Recently, the Illinois Attorney General issued its eighth Public Access Counselor opinion of 2016. At issue was whether a municipality violated the Freedom of Information Act by improperly denying a request as unduly burdensome.

In July, an FOIA request was submitted that sought digital copies of emails between the City Manager and a private firm that specializes in urban planning, architecture, and destination consulting. The request sought emails from June 1 through July 1, 2016. In sum, the request sought 50 emails and various attachments, totaling 174 pages. The City’s FOIA Officer responded to the request, stating that the request was “unduly burdensome” and that “[e]ach individual page would need to be retrieved by our IT personnel and reviewed by the FOIA Officer to determine if such information is exempt under 5 ILCS 140/7 in whole or in part, and redactions may be necessary.” The City continued by asking that the FOIA request be narrowed.

After a Request for Review was submitted to the Public Access Bureau, the City responded that “[r]equiring the FOIA Officer to review approximately 174 pages of documents burdens the operations of the City because the FOIA Officer also has duties as a City Clerk and Administrative Coordinator.”

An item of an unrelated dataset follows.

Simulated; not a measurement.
{"formula": "KLiNpTe3", "space_group": "P2_1/m", "property": "magnetic ground state among collinear orders", "method": {"name": "r²SCAN+rVV10", "program": "dft", "known_error": "On compounds of Ce, Yb and the actinides in our tests, it told rightly whether a magnet has a net moment or is an antiferromagnet in 29 of 41, and gave moments to 30 of 43 that have no magnetic order."}, "notes": ["The moments are spins alone, and a site's is that within a sphere whose radius is about 0.4 of its atom's shortest bond.", "A label such as Te2 counts that element's sites, in the structure's order.", "The values with spin–orbit coupling rest on a further run, with no atom moved and the spins started along c. All the others leave it out. A small change in an actinide's spin doesn't show that the coupling matters little.", "A partly filled 5f shell has several states in r²SCAN, and a calculation can end in one that is up to 0.1 eV per atom above the lowest, with another gap and another ranking of the magnetic orders.", "The moments on neptunium are the spins alone, without the orbital moment, which opposes the spin and is usually as large or larger. The real moments on neptunium, and their order, may be quite different, or they may vanish.", "The fillings of the 5f orbitals in these states weren't compared, so some of the difference between them may not be a coupling of the spins.", "With moments on an open 5f shell, the gap in r²SCAN+rVV10 was typically one to two thirds of HSE06's in our tests, both without spin–orbit coupling, which may narrow them."], "caution": "Some of these results are doubtful; see the notes after them.", "structure": {"cell": {"a": 9.401, "b": 4.513, "c": 10.013, "beta": 105.47}, "sites": [["K", "2e", 0.2023, 0.25, 0.2528], ["Li", "2e", 0.0808, 0.25, 0.5912], ["Np", "2e", 0.6801, 0.25, 0.156], ["Te", "2e", 0.1109, 0.25, 0.8729], ["Te", "2e", 0.5443, 0.25, 0.8376], ["Te", "2e", 0.7773, 0.25, 0.4642]], "relaxed_in": "r²SCAN+rVV10", "starting_structure": "a calculated one from the Alexandria database"}, "values": {"magnetic_order": "antiferromagnetic", "kind_of_order_is_decided_in_this_method": true, "net_moment_μB_per_formula_unit": 0.0, "site_moments_μB": {"Np": [3.26, -3.26], "Te2": [0.05, -0.05], "Te3": [0.06, -0.06]}, "with_spin_orbit": {"sizes_of_spin_moments_μB": {"Np": 3.08}}, "without_it_on_the_same_k_points": {"sizes_of_spin_moments_μB": {"Np": 3.26}}, "list_of_orders": [{"order": "the ground state's order (spins opposed in half of the Np–Np pairs at 4.47 Å, all at 4.50 Å, half at 7.91 Å and half at 8.07 Å)", "energy_meV_per_magnetic_atom": -17.0}, {"order": "spins opposed in none of the Np–Np pairs at 4.47 Å, none at 4.50 Å, all at 7.91 Å and all at 8.07 Å", "energy_meV_per_magnetic_atom": -7.4}, {"order": "spins opposed in none of the Np–Np pairs at 4.47 Å, none at 4.50 Å, none at 7.91 Å and all at 8.07 Å", "energy_meV_per_magnetic_atom": -7.3}, {"order": "spins opposed in none of the Np–Np pairs at 4.47 Å, none at 4.50 Å, all at 7.91 Å and none at 8.07 Å", "energy_meV_per_magnetic_atom": -0.5}, {"order": "parallel spins", "energy_meV_per_magnetic_atom": 0}, {"order": "spins opposed in all of the Np–Np pairs at 4.47 Å, none at 4.50 Å, all at 7.91 Å and none at 8.07 Å", "energy_meV_per_magnetic_atom": 114}]}, "ground_state": {"method": "r²SCAN+rVV10", "program": "dft", "energy_above_hull_meV_per_atom": 45}, "notes_on_the_results": {"notes": ["By their coarse meshes of k-points, the list's energies can be several meV off.", "Spins are opposed in all of the Np–Np pairs at 4.51 Å and in half at 4.55 Å. The spins form alternating (012) layers, 3.3 Å apart.", "This is the lowest state found from nine collinear starts. The list's distances and energies, per Np, are from rougher runs with fewer k-points, on the structure relaxed from parallel spins. With the two compared states relaxed and with the full k-points, this state lies 28 meV per Np below parallel spins. The list leaves out further states, from +114 up. In the list, the states at −7.4, −7.3, −0.5 and 0 are metals.", "The ground state's band edges weren't searched for again with spin–orbit coupling, so its gap with that may be too wide."]}}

In concluding that the City violated FOIA, the Attorney General employed a “balancing test to determine whether the public interest in disclosure of the requested records outweighs the burden of compliance on the public body under section 3(g).” The Attorney General ultimately concluded that the City “did not demonstrate a clear and convincing basis for its assertion that requiring the IT employee and the FOIA officer to devote several hours to reviewing the pertinent records would so burden its operations as to outweigh the public interest in the disclosure of those records.” In finding the public interest outweighed the City’s burden, the Public Access Counselor relied on a provision at the beginning of the Freedom of Information Act which states “compliance with the requirements of this Act is a primary duty of public bodies to the people of this State[.]” 5 ILCS 140/1.

This opinion reinforces the principle that municipalities should express caution whenever denying a FOIA request for being unduly burdensome.